PCC Participants' Meeting Summary
ALA 2007 Annual Conference
DC Convention Center, Room 201
Washington, D.C.
June 24, 2007
4:00-6:00 p.m.
PCC Chair Mechael Charbonneau (Indiana University) opened the meeting with
the introduction of chair elect Rebecca Mugridge (Pennsylvania State
University) The Chair's program review included the introduction of new
institutional members: The Frick Art Reference Library (BIBCO); Pennsylvania
State University and the University of Pennsylvania (CONSER); new NACO
funnel projects in New Jersey and Utah with independent members in South
Carolina, Mexico, and India; and several new SACO only members in the
United States and Canada. Statistics this year provide a milestone. The
LC/NACO Authority File now contains seven million records. NACO members have
contributed 39% of that total. LCSH, the largest subject authority file in
the world, now has 308,000 subject authority records, of which 14% are from
PCC members.
As part of the program review that went into
PCC2010: Planning for the Future, a
revised governance document has been posted to the PCC Web site; the
tactical objectives and action items are near completion.

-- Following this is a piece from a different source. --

{"agree": 2, "disagree": 0}, "on_each_pair's_order": {"agree": 0, "disagree": 0, "too_close_to_tell": 1}, "mean_difference": -0.06, "mean_absolute_difference_as_percent_of_the_mean_size": 18.2, "mean_absolute_difference_in_changes_between_members_as_percent_of_their_mean_size": null}}}, {"quantity": "the top electrode's effective screening length, in Å", "methods_and_checks": ["Each is a shorted, periodic stack of one domain at 0 K, relaxed in r²SCAN+rVV10 in VASP from interfaces that the learned potential PET-MAD proposed. The other methods are single points on that structure. The electrodes are strained onto the film, by amounts and in cells that can differ between members. An alloy is one ordered arrangement. A barrier is the distance from the Fermi level to the film's band edge, extrapolated to its outermost cations along the straight line of the electrostatic potential at its middle's atoms, whose slope is the field. The effective screening length is ε₀ times the barrier's change on switching, over the displacement field's. A cubic electrode on a perovskite keeps one registry, and otherwise each polarity has its own lowest interfaces. A change in their bonding can outweigh the imperfect screening, and reverse the sign. The barriers' changes on switching also miss our mark. So far seven are a mean of 0.6 eV (128%) from measured ones, which is worse than guessing no change. SrRuO₃'s screening length on BaTiO₃ is 2.1 and 3.4 times two measured ones. An electrode twice as thick moved two stacks' changes by 0.05 eV (14 and 21%). Faces of nearly the same energy can have very different barriers, and the search can miss a lower one. In 19 cases that were searched again, 17 ended within 0.04 J/m² and about 0.2 eV (11%) in their barriers. Two, on NbN and TaC, differed by 0.5 and 0.9 J/m², the first with a barrier 0.8 eV (24%) away. Between HfO₂, Hf₀.₅Zr₀.₅O₂ and ZrO₂ on one electrode, beyond the usual shift between those films, a fifth of the barriers differed by over 0.25 eV (13% of their mean), and the worst by 2 eV, which can reverse the change on switching. So such a difference may come from the face that was found, and not from the film or electrode."], "members": [{"member": "Hf₀.₅Zr₀.₅O₂", "note": "Its cell has 45 Å², with an electrode strained by up to 7%.", "r²SCAN+rVV10": -0.037}, {"member": "ZrO₂", "note": "Its cell has 46 Å², with an electrode strained by up to 7%.", "r²SCAN+rVV10": -0.04}]}, {"quantity": "the field along the polarisation, in MV/cm", "methods_and_checks": ["Each is a shorted, periodic stack of one domain at 0 K, relaxed in r²SCAN+rVV10 in VASP from interfaces that the learned potential PET-MAD proposed. The other methods are single points on that structure. The electrodes are strained onto the film, by amounts and in cells that can differ between members. An alloy is one ordered arrangement. A barrier is the distance from the Fermi level to the film's band edge, extrapolated to its outermost cations along the straight line of the electrostatic potential at its middle's atoms, whose slope is the field. A cubic electrode on a perovskite keeps one registry, and otherwise each polarity has its own lowest interfaces. A change in their bonding can outweigh the imperfect screening, and reverse the sign. The barriers' changes on switching also miss our mark. So far seven are a mean of 0.6 eV (128%) from measured ones, which is worse than guessing no change. SrRuO₃'s screening length on BaTiO₃ is 2.1 and 3.4 times two measured ones. An electrode twice as thick moved two stacks' changes by 0.05 eV (14 and 21%). Faces of nearly the same energy can have very different barriers, and the search can miss a lower one. In 19 cases that were searched again, 17 ended within 0.04 J/m² and about 0.2 eV (11%) in their barriers. Two, on NbN and TaC, differed by 0.5 and 0.9 J/m², the first with a barrier 0.8 eV (24%) away. Between HfO₂, Hf₀.₅Zr₀.₅O₂ and ZrO₂ on one electrode, beyond the usual shift between those films, a fifth of the barriers differed by over 0.25 eV (13% of their mean), and the worst by 2 eV, which can reverse the change on switching. So such a difference may come from the face that was found, and not from the film or electrode."], "members": [{"member": "Hf₀.₅Zr₀.₅O₂", "note": "Its cell has 45 Å², with an electrode strained by up to 7%.", "r²SCAN+rVV10": 2.12, "PBEsol": 1.68, "LDA": 1.59, "RPBE": 1.79, "TASK": 2.48}, {"member": "ZrO₂", "note": "Its cell has 46 Å², with an electrode strained by up to 7%.", "r²SCAN+rVV10": 2.38, "PBEsol": 1.89, "LDA": 1.83, "RPBE": 2.0, "TASK": 2.76}], "agreement": {"margin": 0.3, "all methods": {"on_each_member's_sign": {"agree": 2, "disagree": 0}, "on_each_pair's_order": {"agree": 0, "disagree": 0, "too_close_to_tell": 1}}, "PBEsol against r²SCAN+rVV10": {"on_each_member's_sign": {"agree": 2, "disagree": 0}, "on_each_pair's_order": {"agree": 0, "disagree": 0, "too_close_to_tell": 1}, "mean_difference": -0.465, "mean_absolute_difference_as_percent_of_the_mean_size": 20.7, "mean_absolute_difference_in_changes_between_members_as_percent_of_their_mean_size": null}, "LDA against r²SCAN+rVV10": {"on_each_member's_sign": {"agree": 2, "disagree": 0}, "on_each_pair's_order": {"agree": 0, "disagree": 0, "too_close_to_tell": 1}, "mean_difference": -0.54, "mean_absolute_difference_as_percent_of_the_mean_size": 24.0, "mean_absolute_difference_in_changes_between_members_as_percent_of_their_mean_size": null}, "RPBE against r²SCAN+rVV10": {"on_each_member's_sign": {"agree": 2, "disagree": 0}, "on_each_pair's_order": {"agree": 0, "disagree": 0, "too_close_to_tell": 1}, "mean_difference": -0.355, "mean_absolute_difference_as_percent_of_the_mean_size": 15.8, "mean_absolute_difference_in_changes_between_members_as_percent_of_their_mean_size": null}, "TASK against r²SCAN+rVV10": {"on_each_member's_sign": {"agree": 2, "disagree": 0}, "on_each_pair's_order": {"agree": 0, "disagree": 0, "too_close_to_tell": 1}, "mean_difference": 0.37, "mean_absolute_difference_as_percent_of_the_mean_size": 16.4, "mean_absolute_difference_in_changes_between_members_as_percent_of_their_mean_size": null}}}]}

Charbonneau introduced several new faces to the meeting: the recent Policy
Committee elections have brought in Robert Ellett (Joint Forces Staff
College) festively flashed the meeting as a BIBCO representative; David
Banush (Cornell University) for CONSER; James Mouw (University of Chicago)
for NACO; and David Miller (Curry College) as the first SACO representative.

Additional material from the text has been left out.